§ Try it
Here is a block of entries. Write out its lines exactly, from the first through the one containing "an As dangling".

§ Dataset records
Computed values

an As dangling bond (backed by one Al, one Ga and one In) near the interface of Al2O3 on As-terminated In0.5Ga0.5As(001) (0.8 Å into the In0.5Ga0.5As from interface 2, the lower As-terminated (001) face of In0.5Ga0.5As against Al2O3) was studied in HISS (remark: one site in one model; a metastable level in HSE06; the defect moves or rebonds away from this site; the carrier is trapped on other atoms nearby; the same calculation in HSE06 failed its lab check on Si and SiC), where its transition level above valence band of In0.5Ga0.5As (+1/0) equals 0.71 eV.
DFT results

Calculations on the barium cadmium oxide BaCdO₂ (space group P4/nmm, #129) with r2SCAN yield a median optical excitation energy of 7.237 eV. With PBEsol, we obtain for ScInSe₂O₈ (space group P-3m1, #164) a median optical excitation energy of 6.944 eV. With HSE06+BSE, we obtain for the sodium lithium actinium phosphide NaLi₂AcP₂ (space group P-3m1, #164) a median optical excitation energy of 4.000 eV. Calculations on Sn₃Cl₂Br₄ (space group P-3m1, #164) with HSE06+BSE yield a median optical excitation energy of 4.687 eV. Calculations on ZnO (space group P3m1) with LAK yield a median optical excitation energy of 8.691 eV. With HSE06, we obtain for PbTiO₃ (lead titanate) (space group R-3c, #167) a median optical excitation energy of 6.999 eV. Calculations on the lithium silver chromium oxide LiAgCrO₄ (space group I-4, #82) with r2SCAN yield a median optical excitation energy of 4.463 eV. Calculations on wurtz-stannite copper zinc silicon sulfide with r2SCAN yield a median optical excitation energy of 6.162 eV. With r2SCAN, we obtain for the calcium lanthanum lead oxide CaLa₂PbO₆ (space group R-3, #148) a median optical excitation energy of 7.968 eV. Calculations on BaLa2Nb2O9 (space group I4/mmm) with rev-vdW-DF2 yield a median optical excitation energy of 7.097 eV. Calculations on 2H-tungsten ditelluride (at 4 gigapascals) with TM yield a median optical excitation energy of 3.391 eV. Calculations on the barium nickel chloride BaNiCl₆ (space group R-3m, #166) (at 1 gigapascals) with BEEF-vdW yield a median optical excitation energy of 1.281 eV. Calculations on SrNb₂O₆ (strontium metaniobate) (space group P-31m, #162) with MN12-L yield a median optical excitation energy of 8.445 eV. Calculations on the magnesium beryllium zinc sulfide MgBeZn₂S₄ (space group I-42m, #121) with HLE16 yield a median optical excitation energy of 7.967 eV. With PBEsol, we obtain for BeCu₂GeS₄ (space group I-4, #82) (-1% equibiaxial strain in (001)) a median optical excitation energy of 4.532 eV, an energy relative to the unstrained structure of 1.382 meV atom⁻¹ and a ⟨σ∥⟩ (tension positive) of -1.235 GPa. With PBEsol, we obtain for the lanthanum aluminum gallium oxide La₂AlGaO₆ (space group R-3, #148) a median optical excitation energy of 8.587 eV.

Task: estimate the rMS-RPBEl result for Sr2PtO4 in Cmmm, no. 65 (at the lattice parameters of Ca2PtO4).
Answer: calculated direct gap Eg,dir 1.316 eV

Task: estimate the rigid-ion Morse (force field) result for TiGeO4 in I-4m2, no. 119 (under biaxial strain of -3% in the (001) plane).
Answer: elastic strain energy 21.48 meV per atom and average in-plane stress (σxx + σyy)/2 (tensile > 0) -10.54 GPa

Task: estimate the WC result for K2SBr6 in Fm-3m (remark: doubtful).
Answer: directionally averaged hole effective mass (harmonic mean) 0.938 m_e

Task: estimate the r2SCAN+D3(BJ) result for LiNCO in Cmcm.
Answer: calculated bandgap 4.8 eV

Task: estimate the PBEsol result for Ba2MgSi in Amm2, no. 38.
Answer: volume per atom 36 Å^3/atom

Q: What does r2SCAN+D3(BJ)-ATM give for V2RhSi2 in P4/mbm, no. 127 (at the lattice parameters of Ti2RhSi2)?
A: The magnetic moment per atom is 0.6 Bohr magnetons per atom.

Task: estimate the PBEsol result for ordered Sn0.5Ge0.5 in P-3m1, no. 164 (under biaxial strain of +1.6% in the (0001) plane).
Answer: DOS within ~0.2 eV of EF 0.237 states/eV per atom, average band velocity magnitude at EF 3.989 10⁵ m/s, elastic strain energy 4.134 meV per atom and average in-plane stress (σxx + σyy)/2 (tensile > 0) 1.392 GPa

Task: estimate the HSE06 result for Zr3N2 in R-3m, no. 166.
Answer: volume per atom 14 Å^3/atom

Q: What does r2SCAN give for CdHg2Se2Te in Imm2, no. 44 (at the lattice parameters of MgHg2Se2Te) (remark: without LO-TO splitting)?
A: The highest Γ-point phonon frequency is 184 cm-1.

Task: estimate the HSE06 result for CoNi2Ag in R-3m, no. 166 (remark: doubtful: the cell isn't fully relaxed).
Answer: volume per atom 14 Å^3/atom

Task: estimate the HSE06 result for hexagonal H4NF.
Answer: calculated direct gap Eg,dir 8.118 eV

Task: estimate the HSEsol result for W2Nb2GeSi7 in P4mm, no. 99.
Answer: calculated bandgap 0.0 eV

Q: What does PBEsol give for CsScTe2 in C2/c, no. 15 (remark: doubtful)?
A: The static dielectric constant ε0 is 9.

Task: estimate the HISS+SOC result for SnMoTe4 in Cm, no. 8.
Answer: DOS within ~0.2 eV of EF 0.400 states/eV per atom

Q: What does r2SCAN give for Mg2Y2LuIn in P-3m1, no. 164 (under biaxial strain of +1.5% in the (0001) plane)?
A: The volume per atom is 27 Å^3/atom.

Q: What does HSEsol give for InGa3N2As2 in R3m?
A: The calculated bandgap is 0.0 eV.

Computed values

| formula | space group | case | theory | remark | result |
|---|---|---|---|---|---|
| Mg2Y3Sc | - | (101) film, about 14 Å thick ({301} on the underlying tetragonal axes), with Ca for the outermost Mg | DFT (r2SCAN) | - | average DOS within approximately ±0.2 eV of the Fermi level 1.521 states/eV per atom |
| copper antimonide Cu11Sb3 | Pm, no. 6 | neutral Cu monovacancy (site 4 of 11), 28 atoms per supercell | DFT (r2SCAN) | - | average DOS within approximately ±0.4 eV of the Fermi level 0.259 states/eV per atom |
| titanium tantalum nickel silicide TiTaNi2Si2 | Amm2, no. 38 | neutral Si monovacancy (14-fold site), 24 atoms per supercell | DFT (r2SCAN) | - | average outward relaxation of the first-neighbor shell around the defect 0.006 Å; largest displacement of a host atom 0.231 Å |
| Au5InGe | P4/mmm | neutral B interstitial, 28-atom cell, from the pure elements | r2SCAN+SOC | doubtful: it includes the strain energy of another functional's geometry | formation enthalpy 1.35 eV |
| lead cadmium telluride Pb4CdTe5 | - | (100) thin film, film thickness ~8 Å, {322}-oriented with respect to the parent cubic axes, Se in place of the outermost Te | DFT (PBEsol) | - | mean nearest-neighbour distance 2.869 Å; vertical height h between the lowest and highest atoms 6.442 Å; substituent–host nearest-neighbor distance in the film 2.666 Å |
| lanthanum copper selenide La6CuSe5 | C2/m, no. 12 | (010) face, 19.1 Å thick film | r2SCAN+D4 | - | surface energy γ 0.98 J/m2 |
| MgMoO4 | C2/c | sheet, 1 layer | MGGAC | - | CBM depth below vacuum 4.76 eV |
| intermetallic Pt2Al3 | P-3m1, no. 164 | Na incorporated on the Al sublattice (6-fold site), site fraction 1/18 | AM05 | - | average DOS within approximately ±0.4 eV of the Fermi level 0.217 states/eV per atom |
| iron tantalum sulfide FeTa2S6 | C2/m, no. 12 | 2D form, number of layers: 1 | hybrid DFT (HSE06) | doubtful | CBM depth below vacuum 5.62 eV |
| tantalum niobium carbide Ta5NbC6 | P-3m1, no. 164 | Hf incorporated on the Nb sublattice, site fraction 1/4 | DFT (PBEsol) | - | lattice constant a 3.145 Å; c-axis lattice parameter 15.41 Å; mean dopant–neighbour distance over the 6 closest atoms 2.255 Å; relative change in volume per atom 0.383 % |
| intermetallic CaMg2Cu4 | I4/mmm, no. 139 | - | DFT (LDA) | doubtful: it includes the strain energy of another functional's geometry | E_f -0.03 eV per atom |
| yttrium(III) telluride (Y2Te3) | Fddd, no. 70 | (010) face, 12.1 Å thick film | AM05 | - | theoretical smallest valence-to-conduction band gap at the same k-point 0.804 eV |
| cubic potassium bismuthide | - | Sb incorporated on the Bi sublattice, site fraction 1/8 | DFT (r2SCAN) | - | substitution energy -0.16 eV |
| intermetallic AgZn4(110) slab | I4/m, no. 87 | 13.0 Å thick film | DFT (PBEsol) | - | surface energy γ 1.14 J/m2 |
| intermetallic Ta4Mo3Ir | Pmmm, no. 47 | neutral Ir monovacancy, 32 atoms per supercell | DFT (PBEsol) | - | average DOS within approximately ±0.4 eV of the Fermi level 0.607 states/eV per atom |
| ordered CsCl0.75Br0.25(100) slab | I4/mmm, no. 139 | 3.5 Å thick film | DFT (r2SCAN) | - | surface energy γ 0.12 J/m2 |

Formula, Symmetry, Method, Reflectance at 450 nm [%], Reflectance at 550 nm [%], Reflectance at 633 nm [%], Reflectance at 650 nm [%]
orthorhombic Sc₆Rh₅Pd, "Immm, no. 71", DFT (r2SCAN), 28, 44, 57, 57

r²SCAN gives Hf3TaC4 in #123 a room-temperature resistivity of 16.9 μΩ cm.
MS2 predicts that Hf4C3N in #221 has a DOS near EF (about ±0.2 eV) of 0.172 states/eV per atom.
SevenNet-l3i5+D3(BJ) (machine-learned potential) gives Tl2Ga2Se3Te in #160 a Voigt–Reuss–Hill shear modulus of 9.04 GPa, a Hill Young's modulus EH of 24.30 GPa, a single-crystal elastic constant C11 of 57.13 GPa, a single-crystal elastic constant C12 of 27.73 GPa, a single-crystal elastic constant C13 of 12.04 GPa and a single-crystal elastic constant C33 of 32.05 GPa.
PET-OMAD-S+D3(BJ) (machine-learned potential) gives Ga5Al2NAs6 in #160 (remark: without LO-TO splitting) a top zone-centre optical mode of 587 cm-1.
AM05 predicts that CsCl-type TiRe has a DOS near EF (about ±0.2 eV) of 0.741 states/eV per atom and a mean Fermi speed of 6.314 10⁵ m/s.
AM05 gives TiNbMoPt in #216 a DOS near EF (about ±0.2 eV) of 0.951 states/eV per atom and a mean Fermi speed of 3.314 10⁵ m/s.
HSE gives MgCaO2 in #166 (in the unit cell of MgCdO2) a calculated lowest direct band-gap energy E_dir of 6.267 eV.
HSE predicts that NaBiHf2O6 in #44 (+2% uniaxial deformation along [001], cell otherwise fixed) (remark: without LO-TO splitting) has a top zone-centre optical mode of 797 cm-1.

Crystal, Space group, Case, Functional, Remark, Result
tetragonal Na₂BrI, #123, -, evGW0@r2SCAN, -, calculated bandgap 6.71 eV
LiSc2OsO6, P21/c, "+1.5% biaxial strain in the (001) plane, other dimensions held", HSE06, -, calculated bandgap 1.99 eV
orthorhombic PtCu, #65, -, PBEsol, -, calculated bandgap 0.00 eV
monoclinic Zn₂GaAl, #12, (001)-plane biaxial strain: -2.4%, HSE06, doubtful, ΔE vs. the undeformed cell 5.354 meV per atom
tetragonal Na₂TlPO₄, #121, -, HSE06, -, formation energy per atom -2.05 eV per atom
monoclinic Ag₂Cd₂InGa, #6, -, PBEsol+D3(BJ), -, density of states within about 0.2 eV of the Fermi energy 0.309 states/eV per atom
orthorhombic Hf₄Zr₂GaBi₂, #38, -, SCAN+rVV10, -, density of states within about 0.2 eV of the Fermi energy 0.340 states/eV per atom
orthorhombic Mo₅Sn, #65, at the lattice parameters of Ta₅Sn, r2SCAN, -, density of states within about 0.2 eV of the Fermi energy 1.022 states/eV per atom
monoclinic K₂AuCuSe₂, #12, (010)-plane biaxial strain: -0.75%, HSE06, -, calculated smallest valence-to-conduction band gap at the same k-point 2.403 eV; ΔE vs. the undeformed cell 0.777 meV per atom; avg. in-plane stress (+ = tension) -0.422 GPa
orthorhombic La₄Pt₂Pd₂As₃P, #25, -, HSE06, -, calculated bandgap 0.00 eV
La6SbPO6, Cm, -, PBEsol, -, electron effective mass 0.55 m0
tetragonal Sr₄CaZn, #123, -, r2SCAN+SOC, -, volume 44.5 Å3/atom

Fe5Ni2ZnSb16 [P2/m] was studied in r²SCAN, where its net moment equals 0.00 μB per atom.
Bi<sub>8</sub>Ga<sub>15</sub>ZrP<sub>8</sub> [C2, no. 5] was studied in r2SCAN+rVV10 (remark: the magnetic order is undecided), where its net moment equals 0.03 μB per atom.
Within r²SCAN, ZnAg<sub>26</sub>F<sub>27</sub> [Fm-3m, no. 225] is found to have a net moment of 0.00 μB per atom.
AlGa<sub>14</sub>CoO<sub>24</sub> [P1, no. 1] was studied in r²SCAN, where its net moment equals 0.00 μB per atom.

Simulation summary

r2SCAN meta-GGA predicts that the (110) face of β-mercury sulfide in F-43m (d_slab = 16.7 Å) has a mean nearest-neighbour distance of 2.503 Å, a slab thickness between the outermost nuclei of 15.00 Å and a closest atom–atom distance of 2.494 Å. DFT (PBE) gives the (11-20) face of Al5PAs4 in R3m (d_slab = 6.0 Å) a mean nearest-neighbour distance of 2.431 Å, a slab thickness between the outermost nuclei of 4.522 Å and a closest atom–atom distance of 2.335 Å. r2SCAN meta-GGA gives the (001) surface of rock-salt PbSe in Fm-3m (9.4 Å film) a mean nearest-neighbour distance of 2.986 Å, a slab thickness between the outermost nuclei of 6.033 Å and a closest atom–atom distance of 2.957 Å. DFT (PBE) predicts that the (11-20) face of In2Ga2AlAs5 in R3m (d_slab = 4.2 Å) has a mean nearest-neighbour distance of 2.474 Å, a slab thickness between the outermost nuclei of 2.860 Å and a closest atom–atom distance of 2.422 Å. DFT (PBEsol) gives the (001) surface of TaSb2 in C2/m (14.3 Å film) a mean nearest-neighbour distance of 2.819 Å, a slab thickness between the outermost nuclei of 12.64 Å and a closest atom–atom distance of 2.783 Å. DFT (PBE) gives the (100) face of NbVO5 in Pmn21 (d_slab = 5.6 Å) a mean nearest-neighbour distance of 1.734 Å, a slab thickness between the outermost nuclei of 5.534 Å and a closest atom–atom distance of 1.587 Å. DFT (PBEsol) gives a (001) surface slab of Ni2Cu3 (t_film ≈ 12 Å, surface ∥ parent {110}_cubic, outermost Cu → Ag) a mean nearest-neighbour distance of 2.465 Å, a vertical distance between the top and bottom atoms of 11.62 Å and a minimum distance d_min from a substitution site to any atom in the rest of the slab of 2.636 Å. DFT (PBEsol) predicts that the (11-20) face of RuIrSi4 in R-3m (d_slab = 3.8 Å) has a mean nearest-neighbour distance of 2.350 Å, a slab thickness between the outermost nuclei of 2.417 Å and a closest atom–atom distance of 2.317 Å.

Computed values

According to HSEsol, CsYbI₃(001) (space group Pnma, orthorhombic) (slab thickness = 16.6 Å) (remark: 4f levels left out) has a theoretical band gap of 4.64 eV.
| Formula | Space group | Theory | Result |
|---|---|---|---|
| CoPtCu₁₀ | C2/m, monoclinic | PET-OMat-S (machine-learned potential) | Hill-averaged shear modulus GH 52.29 GPa; isotropic Young's modulus in the Voigt–Reuss–Hill (VRH) scheme 140.7 GPa; highest Γ-point phonon frequency of the simulation cell 252.7 cm⁻¹; formation energy referenced to the Cmmm phases of PtCu₅ and CoCu₅ 6.999 meV per atom; polycrystalline Poisson's ratio ν (Hill average) 0.345; speed of sound (longitudinal, polycrystalline) 4.666 km s⁻¹ |
| Ta3Mo5 | P4mm | PET-MAD-S 1.6 (machine-learned potential) | Hill-averaged shear modulus GH 90.98 GPa; isotropic Young's modulus in the Voigt–Reuss–Hill (VRH) scheme 232.8 GPa; elastic stiffness coefficient c11 310.9 GPa; elastic stiffness coefficient c12 111.3 GPa; elastic stiffness coefficient c13 109.2 GPa; elastic stiffness coefficient c33 300.7 GPa |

DFT results

| Formula | Space group | Theory | Energy of mixing from MgCdGe2As4 and MgCdGe2Bi4 in the I-4 structure [meV/atom] |
|---|---|---|---|
| MgCdGe2BiAs3 | P1 | LDA | 17.80 |
| MgCdGe2Bi2As2 | C2 | LDA | 30.11 |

Simulation summary

According to MACE-MPA-0+D3(BJ) (machine-learned potential), GaInS2 [R3m] (on the lattice of InGaSe2) has a bulk elastic modulus of 17 GPa.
Computed values

trigonal SnMoN (#147) by r2SCAN+rVV10 → formation energy -0.3 eV/atom
trigonal YNiTiS₅ (#143) by r2SCAN+rVV10 → formation energy -1.4 eV/atom
monoclinic Ba₂Sr₂BeO₅ (#12) by r²SCAN → formation energy -2.9 eV/atom
trigonal Cr₂Se₃ (#163) by r²SCAN → formation energy -0.8 eV/atom; vs measured: Cr2Se3 (γ): formation enthalpy -246.7 kJ/mol (298.15 K, from Gibbs energy at 453 K and calorimetric entropies, electrochemical cell)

First-principles data

| Crystal | Symmetry | Case | Theory | Surface energy [J m⁻²] |
|---|---|---|---|---|
| tetragonal Sc2Ni2In(100) surface | P4/mbm | 3.5 Å thick film | DFT (PBEsol) | 1.58 |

Calculated properties

crystal & symmetry & system & functional & computed band gap [eV] \\
\hline
CrNb$_{4}$ & I4/m & with the lattice vectors of TaNb$_{4}$ & LAK & 0.00 \\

DFT results

Within DFT-r2SCAN, Mg8Pt2Ge (C2/m) is found to have an ε2 at 3 eV excluding the intraband (Drude) term of 10 and an ε2 at 5 eV excluding the intraband (Drude) term of 4.2.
Simulation summary

r²SCAN+U run on NaNiIO6 [No. 149] finished: shear elastic modulus = 41 GPa, elastic modulus = 102 GPa
r²SCAN run on B2 RuAl [Pm-3m] finished: shear elastic modulus = 116 GPa, elastic modulus = 297 GPa [measured: shear modulus 106 GPa (polycrystal, experimental column of Table 8), Young's modulus 271 GPa (polycrystal, experimental column of Table 8)]
PBEsol run on Ba2Re2O9 [No. 129] finished: shear elastic modulus = 15 GPa, elastic modulus = 38 GPa
r²SCAN+rVV10 run on RbLi2I3 [No. 44] finished: shear elastic modulus = 5 GPa, elastic modulus = 13 GPa
r²SCAN+rVV10 run on SrIn2Se2S2 [No. 22] finished: shear elastic modulus = 19 GPa, elastic modulus = 48 GPa
r²SCAN run on NaTlGa2Te4 [P4/mcc] finished: shear elastic modulus = 13 GPa, elastic modulus = 34 GPa
r²SCAN run on BaCaGa4 [No. 191] finished: shear elastic modulus = 33 GPa, elastic modulus = 79 GPa
r²SCAN run on VBeSi [No. 194] finished: shear elastic modulus = 107 GPa, elastic modulus = 262 GPa
r²SCAN run on BaPd2O4 [No. 88] finished: shear elastic modulus = 25 GPa, elastic modulus = 70 GPa
r²SCAN+U run on LiBeCr(PO4)2 [P3] finished: shear elastic modulus = 70 GPa, elastic modulus = 181 GPa
r²SCAN run on Mn3CoB4 [No. 36] finished: shear elastic modulus = 171 GPa, elastic modulus = 413 GPa
r²SCAN run on LiSiS [No. 164] finished: shear elastic modulus = 32 GPa, elastic modulus = 80 GPa
r²SCAN+rVV10 run on Ba2PN3 [Cmce] finished: shear elastic modulus = 42 GPa, elastic modulus = 109 GPa
r²SCAN+rVV10 run on HgW2Se4 [No. 164] finished: shear elastic modulus = 26 GPa, elastic modulus = 66 GPa
r²SCAN run on La2NdGa3Al2O12 [No. 142] finished: shear elastic modulus = 89 GPa, elastic modulus = 227 GPa
r²SCAN+rVV10 run on Hf3Sn5S12 [No. 166] finished: shear elastic modulus = 20 GPa, elastic modulus = 52 GPa
r²SCAN run on KSbP2S6 [No. 4] finished: shear elastic modulus = 9 GPa, elastic modulus = 22 GPa
r²SCAN run on Sr3RuO5 [No. 127] finished: shear elastic modulus = 64 GPa, elastic modulus = 165 GPa
r²SCAN run on Rb6ZnTl6Sn6 [No. 148] finished: shear elastic modulus = 8 GPa, elastic modulus = 20 GPa
r²SCAN+rVV10 run on AgCd4P11 [No. 216] finished: shear elastic modulus = 23 GPa, elastic modulus = 60 GPa
r²SCAN run on CdZnO2 [No. 26] finished: shear elastic modulus = 14 GPa, elastic modulus = 40 GPa
r²SCAN+U run on Na2VHO2 [C2/m] finished: shear elastic modulus = 58 GPa, elastic modulus = 142 GPa
r²SCAN+U run on SrBiFeTiO6 [No. 146] finished: shear elastic modulus = 65.7 GPa, elastic modulus = 167 GPa
r²SCAN run on Cu6WO12 [No. 148] finished: shear elastic modulus = 41 GPa, elastic modulus = 104 GPa
r²SCAN run on Zr6BeB11 [No. 189] finished: shear elastic modulus = 231 GPa, elastic modulus = 520 GPa
r²SCAN run on Re4Os2Ir [No. 194] finished: shear elastic modulus = 233 GPa, elastic modulus = 585 GPa
r²SCAN run on BaCeO3 [R-3] finished: shear elastic modulus = 31 GPa, elastic modulus = 84 GPa
r²SCAN+rVV10 run on TlHg3Cd3SnSb3Se12 [R3] finished: shear elastic modulus = 8 GPa, elastic modulus = 21 GPa
PBEsol run on cadmium gallium oxide [No. 160] finished: shear elastic modulus = 52 GPa, elastic modulus = 140 GPa
r²SCAN run on KGa2F6 [No. 216] finished: shear elastic modulus = 38 GPa, elastic modulus = 98 GPa
r²SCAN run on GeTa5N4 [P-6m2] finished: shear elastic modulus = 171 GPa, elastic modulus = 432 GPa
r²SCAN run on magnesium gallium oxide [No. 198] finished: shear elastic modulus = 89 GPa, elastic modulus = 231 GPa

DFT results

When F4MnO2Te (space group P-1) is calculated with r²SCAN+U, the largest atomic moment is 4.11 μB, the magnetisation is 0.00 T and the lead of parallel spins over the best other order is -15 meV per magnetic atom.

When ZnMn2O4 (space group I41/amd) is calculated with r²SCAN+U, the largest atomic moment is 3.33 μB, the magnetisation is 0.00 T and the lead of parallel spins over the best other order is -44 meV per magnetic atom.

When Cr2F7 (space group C2/c) is calculated with r²SCAN+U, the largest atomic moment is 2.39 μB, the magnetisation is 0.00 T and the lead of parallel spins over the best other order is -8 meV per magnetic atom.

When CrSeI (space group F-43m) is calculated with r²SCAN+rVV10, the largest atomic moment is 2.98 μB, the magnetisation is 0.43 T and the lead of parallel spins over the best other order is 3 meV per magnetic atom.

We ran r²SCAN on PbNb5Se8 (space group C2/m) (remark: the magnetic order is undecided) and found that its largest atomic moment is 0.09 μB, its magnetisation is 0.01 T, its size of the spin polarisation at Fermi level is 10 % and its lead of parallel spins over the best other order is 1 meV per magnetic atom.

We ran r²SCAN on Co2Cu4K3S6 (space group C2/m) and found that its largest atomic moment is 2.18 μB, its magnetisation is 0.00 T, its size of the spin polarisation at Fermi level is 0.0 % and its lead of parallel spins over the best other order is -32.3 meV per magnetic atom.

When CoFe2MnO6 (space group R3) is calculated with r²SCAN+U, the largest atomic moment is 3.90 μB, the magnetisation is 0.00 T and the lead of parallel spins over the best other order is -112 meV per magnetic atom.

When KIr4O8 (space group F-43m) is calculated with PBEsol, the largest atomic moment is 0.06 μB, the magnetisation is 0.03 T and the size of the spin polarisation at Fermi level is 18 %.

We ran r²SCAN+rVV10 on Co2Se4Si (space group Pban) and found that its largest atomic moment is 2.16 μB, its magnetisation is 0.00 T and its lead of parallel spins over the best other order is -151.7 meV per magnetic atom.

When B6EuRe2 (space group Immm) is calculated with PBE, the largest atomic moment is 6.47 μB, the magnetisation is 0.80 T, the size of the spin polarisation at Fermi level is 33 % and the lead of parallel spins over the best other order is 8 meV per magnetic atom.

When Li2BaNiO4 (space group I-42m) is calculated with r²SCAN+U, the largest atomic moment is 2.01 μB, the magnetisation is 0.46 T and the lead of parallel spins over the best other order is 13 meV per magnetic atom.

When Co2F5 (space group C2) is calculated with r²SCAN+U (remark: the magnetic order is undecided), the largest atomic moment is 3.08 μB, the magnetisation is 0.54 T and the lead of parallel spins over the best other order is -28 meV per magnetic atom.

§ Exercise output
Computed values

an As dangling bond (backed by one Al, one Ga and one In) near the interface of Al2O3 on As-terminated In0.5Ga0.5As(001) (0.8 Å into the In0.5Ga0.5As from interface 2, the lower As-terminated (001) face of In0.5Ga0.5As against Al2O3) was studied in HISS (remark: one site in one model; a metastable level in HSE06; the defect moves or rebonds away from this site; the carrier is trapped on other atoms nearby; the same calculation in HSE06 failed its lab check on Si and SiC), where its transition level above valence band of In0.5Ga0.5As (+1/0) equals 0.71 eV.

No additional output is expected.